Parents can play an important role in helping children hold fast to their newly attained learning and skills. Summer should be a break from school, not a break from learning, Ashby says. Finding ways to encourage a child to read, think and discover is key to setting up a successful return to school at summer's end.
"It's really important to find fun ways to incorporate math and reading into your child's everyday life throughout the summer," says Ashby. "They will come back stronger and have an easier time getting back into their school year in the fall."
And it's not too soon to plan for fall. Summer enrollment for elementary and middle school students new to District 11 takes place July 7, 2014 to July 31, 2014 at 1033 N. Franklin St. in downtown Colorado Springs.
Ashby offers these 10 tips to avoid summer slide:
1. Get kids reading: "Reading just six books over the summer will help struggling readers," says Ashby. Check with teacher to find out their reading level. Help them select books at their age level and reading comprehension level.
2. Join a book club: Sign up for "Fizz Boom Read!," the Pikes Peak Library District's free summer reading program for children.
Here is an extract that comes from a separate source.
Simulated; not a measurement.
{"formula": "YAg2Zn5", "space_group": "Immm", "property": "optical response and colour of a metal", "method": {"name": "r²SCAN", "program": "dft", "known_error": "In our tests on 21 metals, its reflectance near 633 nm missed the measured one by 4 percentage points in the median, but by 19 to 28 in copper, TiN and AuAl₂, and in an earlier test by 38 in VN."}, "notes": ["The spectrum is that of independent particles, without local fields or spin–orbit coupling. The free electrons' damping isn't calculated, but taken as 0.1 eV. The transitions between bands are smeared by 0.1 eV, and their lifetimes, which would smooth peaks and dips, are left out.", "A reflectance is a flat surface's at normal incidence, and the colour is that of its mirror reflection in daylight. They and ε are means over polarisations. The film is free-standing and has that mean ε, and the sunlight is AM1.5G. The sphere is far smaller than the wavelength, and a value for a range is a mean over photon energy. The dip is the lowest clear local minimum from 390 to 750 nm, and its place is only rough.", "r²SCAN puts the filled d bands of Ag too high, so any transitions from them begin too low, in a true metal by some tenths of an eV.", "The lowest plasmon is taken as the first energy at which ε₁ rises through zero with an ε₂ under 2, or under 5 if that zero is sharp. The strongest peak of energy loss can lie far higher. Over 8 eV ε₁ often grazes zero, so the plasmon can be many eV wide, and another zero could have counted. Its energy hasn't been tested against measurement."], "values": {"unscreened_plasma_energy_of_free_electrons_eV": 5.74, "least_unscreened_plasma_energy_over_polarisations_eV": 4.73, "polarisation_of_plasmon_and_onset": "along a", "lowest_plasmon_eV": 11.32, "interband_onset_eV": null, "reflectance_percent": {"450 nm": 54, "550 nm": 66, "633 nm": 69, "650 nm": 70}, "permittivity_at_633_nm": {"ε1": -13, "ε2": 16}, "dip_in_reflectance": {"wavelength_nm": 430, "reflectance_percent": 53}, "interband_ε2": {"0.5 eV": 90, "0.75 eV": 64, "1 eV": 52, "1.25 eV": 32, "1.5 eV": 23, "2 eV": 15, "3 eV": 12, "5 eV": 4.4}, "plasmonic_quality_−ε1/ε2_at_633_nm": 0.85, "colour_CIELAB": {"L*": 85, "a*": -1, "b*": 10, "C*": 10}, "sunlight_absorbed_by_an_opaque_piece_percent": 28, "daylight_through_a_10_nm_film_percent": 29, "width_of_hyperbolic_range_eV": 0.0, "absorption_of_a_small_sphere_in_water_um2_per_um3": {"400 to 700 nm": 19, "700 to 1350 nm": 3.4}, "mean_interband_ε2_from_800_to_2500_nm": 50}, "structure": {"cell": {"a": 3.689, "b": 7.276, "c": 10.507}, "sites": [["Y", "2a", 0, 0, 0], ["Ag", "4j", 0.5, 0, 0.2464], ["Zn", "2d", 0.5, 0, 0.5], ["Zn", "8l", 0, 0.1933, 0.3748]], "relaxed_in": "r²SCAN", "starting_structure": "a calculated one from the Alexandria database"}, "ground_state": {"method": "r²SCAN", "program": "dft", "energy_above_hull_meV_per_atom": 102, "magnetic_order": "none"}, "notes_on_the_results": {"notes": ["The free electrons' plasma energy is 5.74 eV (6.6 along a, 4.7 along b and 5.7 along c). The plasmon is given for light polarised along a, where the crystal conducts best. With the transitions between bands, the lowest plasmon lies at 11.32 eV, where that polarisation's ε₁ rises through zero and ε₂, with the free electrons' part, is 0.93.", "Up to 8 eV, the mean ε₂ of the transitions between bands has a local peak of 13 at 3.1 eV. For light polarised along a, the ε₂ of the transitions between bands is already over 1 at 0.3 eV, the lowest energy that is looked at, so no onset is given. A clear window, in which it stays under 1 just above the plasmon, is looked for only where the plasmon lies under 5 eV.", "At 633 nm, by axis, ε is −21 + 16i along a, −9.3 + 15i along b and −10 + 17i along c. Depending on the polarisation, it reflects 79% along a, 64% along b and 65% along c, a contrast of 15 points.", "The absorption of a small sphere of it in water has no strong, clear peak between 0.5 and 5 eV, but rises to 114 μm² per μm³ by 5 eV. The sphere's plasmon needs ε₁ near −3.5 and a small ε₂."]}, "run_times": {"this_property": ["r²SCAN single point with independent-particle optics (8 atoms, 400 k-points, 100-point k-mesh for the optics, 104 bands, k·p interpolation between the k-points): 96 s on 4 vCPUs (Intel Xeon)."]}}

Activities run through July 31. Kids win prizes for reading progress and there's a party at the end of the program. "It's a great way to get them motivated to read books," says Ashby.
3. Visit a library: Libraries at most elementary schools in Colorado Springs School District 11 hold summer hours; call the school to ask about hours. Check out a book or just have fun exploring the shelves.
4. Read out loud: Kids love to be read to-even teens, says Ashby. Check out an audio book from the library to play during car trips.
5. Cook with your kids. Following a recipe will teach children fractions, addition, subtraction and give them practice following instructions. "It's a great bonding time," says Ashby. "They don't realize they are using math skills."
6. Run the numbers. Have your child use cash and coins to make a purchase and get correct change. Measure the rooms in your house. Chart the daily temperature. "Summer is a fabulous time to teach money comprehension and find fun ways to practice math skills," says Ashby.
7. Play games and keep score: Make time for board games, cards, even flash cards. Have your child keep score as you watch a baseball game together or bowl. "They don't realize they are putting their math skills to good use, and they are having fun doing it," says Ashby
8. Recruit a travel planner: ask your child to help plan part of any summer trip you might make. Get maps and brochures to help them set an itinerary.
9. Get out and about. Visit parks, zoos, museums and theatres. Use a map to explore a new neighborhood in your city or town.
10. Talk it up. Encourage your child to talk about the books he or she is reading and the activities they most enjoy. Share the names of books and activities you love, too. "Children learn by example," says Ashby. "Seeing you make time for reading and exploring throughout the summer may be the biggest incentive of all."